OMB seeks more specific IT spending data

New guidance instructs agencies to break out investments for seven standard "support IT" categories.

Shutterstock images (honglouwawa & 0beron): Bitcoin image overlay replaced with a dollar sign on a hardware circuit.
 

If the Office of Management and Budget has its way, agencies' Exhibit 300s are about to get significantly more granular.

Federal Chief Enterprise Architect Scott Bernard said on April 27 that Office of Management and Budget has developed new templates and guidance that will focus on seven common categories of IT spending.

The new approach aims to break out agencies investments in IT management, IT security and compliance, data centers, compute capabilities, storage; networks and end user support. 

This standardized, category-driven approach will "help agencies get a better handle on their IT spend," said Bernard, who spoke at the Digital Government Institute's enterprise architecture event in Washington, D.C. It also will "break up some of these monolithic business cases where you see for an agency or a sub-agency one Exhibit 300 for all of their IT support areas," he noted. "That is a very hard investment to manage."

Bernard also pointed out that agency IT investment portfolios are increasingly aligned with "what industry uses," the Technology Business Management model. The TBM Council worked closely with a team of agency CIOs and other government officials in 2015 and 2016 to adapt the TBM taxonomy and other tools for public-sector use; a series of recommendations were issued last July.

While acknowledging there would be plenty of IT investments that fall outside of the seven categories, Bernard said bringing consistency to these basic IT support functions was an important start. "It’s not the exhaustive list," he said, "but these are the seven basic ones that we want to see every agency do."

Agencies will be spared at least one other data call, however. While "it is our expectation that agencies are maintaining an IT asset inventory," Bernard said, "we are not going to be asking the agencies to submit their inventory this year" to OMB, as was required last year.

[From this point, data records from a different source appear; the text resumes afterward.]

Relaxed structures: NiTi

Biaxial strain was applied to NiTi in the (010) plane. Positive strain is tensile. The atoms and the rest of the lattice relaxed, so that the only stress is the imposed one.

NiTi (P21/m), relaxed in PBE (our DFT code):
{"group": "P2_1/m", "cell": {"a": 2.927, "b": 4.018, "c": 4.922, "beta": 107.06}, "sites": [["Ni", "2e", 0.4158, 0.25, 0.3298], ["Ti", "2e", 0.1418, 0.25, 0.786]]}

NiTi (P21/m), relaxed in rev-vdW-DF2 (CP2K):
{"group": "P2_1/m", "cell": {"a": 2.936, "b": 3.961, "c": 4.896, "beta": 107.27}, "sites": [["Ni", "2e", 0.415, 0.25, 0.3278], ["Ti", "2e", 0.1416, 0.25, 0.7854]]}

NiTi (P21/m), -1.5% biaxial strain in the (010) plane, relaxed in PBE (our DFT code):
{"group": "P2_1/m", "cell": {"a": 2.883, "b": 4.086, "c": 4.849, "beta": 107.12}, "sites": [["Ni", "2e", 0.4159, 0.25, 0.3302], ["Ti", "2e", 0.1429, 0.25, 0.7875]]}

NiTi (P21/m), -1.5% biaxial strain in the (010) plane, relaxed in r2SCAN (our DFT code):
{"group": "P2_1/m", "cell": {"a": 2.855, "b": 4.045, "c": 4.827, "beta": 106.97}, "sites": [["Ni", "2e", 0.4159, 0.25, 0.3297], ["Ti", "2e", 0.1416, 0.25, 0.7858]]}

NiTi (P21/m), -3% biaxial strain in the (010) plane, relaxed in PBE (our DFT code):
{"group": "P2_1/m", "cell": {"a": 2.839, "b": 4.154, "c": 4.775, "beta": 107.12}, "sites": [["Ni", "2e", 0.4162, 0.25, 0.3307], ["Ti", "2e", 0.1438, 0.25, 0.7893]]}

NiTi (P21/m), -3% biaxial strain in the (010) plane, relaxed in r2SCAN (our DFT code):
{"group": "P2_1/m", "cell": {"a": 2.811, "b": 4.109, "c": 4.753, "beta": 106.97}, "sites": [["Ni", "2e", 0.4161, 0.25, 0.3299], ["Ti", "2e", 0.1423, 0.25, 0.7872]]}

NiTi (P21/m), -4.5% biaxial strain in the (010) plane, relaxed in PBE (our DFT code):
{"group": "P2_1/m", "cell": {"a": 2.795, "b": 4.224, "c": 4.701, "beta": 107.12}, "sites": [["Ni", "2e", 0.4165, 0.25, 0.3311], ["Ti", "2e", 0.1448, 0.25, 0.7913]]}

NiTi (P21/m), -4.5% biaxial strain in the (010) plane, other dimensions held, relaxed in PBE (our DFT code):
{"group": "P2_1/m", "cell": {"a": 2.795, "b": 4.019, "c": 4.701, "beta": 107.12}, "sites": [["Ni", "2e", 0.4156, 0.25, 0.3294], ["Ti", "2e", 0.1447, 0.25, 0.7912]]}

"That doesn't mean you shouldn’t be doing it," he stressed, "because that's just basic good practice," and he noted that OMB could call for a specific agency's inventory if needed for a TechStat review or some other analysis.

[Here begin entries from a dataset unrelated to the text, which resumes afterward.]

Relaxed surfaces of Ir2Ge3 (P63/mmc)

Miller indices refer to the conventional cell with roughly a = 3.9 Å, c = 13.0 Å. A slab's termination, or an adsorbate's site, needn't be the most stable one. Unless it was free, the lattice is the bulk crystal's, which may come from another functional.

A (0001) slab (6 Ge and 4 Ir atoms), relaxed in RPBE:
10
Lattice="3.9811 0 0 -1.9906 3.4477 0 0 0 25.469" pbc="T T F"
Ge 1.991 1.149 7.286
Ir 0 2.298 8.146
Ge 0 0 9.517
Ir 0 2.298 10.934
Ge 1.991 1.149 11.914
Ge 0 2.298 13.555
Ir 1.991 1.149 14.535
Ge 0 0 15.952
Ir 1.991 1.149 17.323
Ge 0 2.298 18.183

A (0001) slab with O added as an adsorbate (18 Ge, 12 Ir and 1 O atoms), relaxed in RPBE with the first 15 atoms held:
31
Lattice="0 6.8955 0 -5.9717 3.4477 0 0 0 25.469" pbc="T T F"
Ge -1.991 1.149 6.036
Ge -3.981 4.597 6.036
Ge 0 4.597 6.036
Ir -3.981 2.298 6.896
Ir 0 2.298 6.896
Ir -1.991 5.746 6.896
Ge 0 0 8.267
Ge -1.991 3.448 8.267
Ge -3.981 6.895 8.267
Ir -3.981 2.298 9.684
Ir 0 2.298 9.684
Ir -1.991 5.746 9.684
Ge -1.991 1.149 10.664
Ge -3.981 4.597 10.664
Ge 0 4.597 10.664
Ge -3.974 2.302 12.301
Ge -5.97 5.747 12.311
Ge -1.984 5.751 12.301
Ir -1.987 1.151 13.312
Ir -3.965 4.596 13.265
Ir -5.964 8.059 13.265
Ge -2.009 3.409 14.724
Ge -3.94 6.919 14.701
Ge -0.043 6.899 14.724
Ir -0.017 4.533 16.035
Ir -4.045 4.614 16.035
Ir -2.04 8.016 16.127
Ge -2.011 5.633 16.858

All of this emphasis on better data, Bernard said, is aimed at tackling the "legacy IT burden" and helping agencies free up funding for modernization and innovation. "It's a shame when you’re handcuffed and three-quarters of every IT dollar -- or more -- is going to be dedicated to just operating and maintaining the legacy systems," he said. 

And while legacy IT is a longstanding concern, Bernard said the executive order and subsequent OMB guidance on government reorganization and workforce reductions bring new urgency to the problem.

"Details on [the implications of the reform plan memo] are still coming out, but we do have the beginning of an implementation dialogue," he said. "If there was ever a time when enterprise architecture could make a meaningful contribution, this would be it."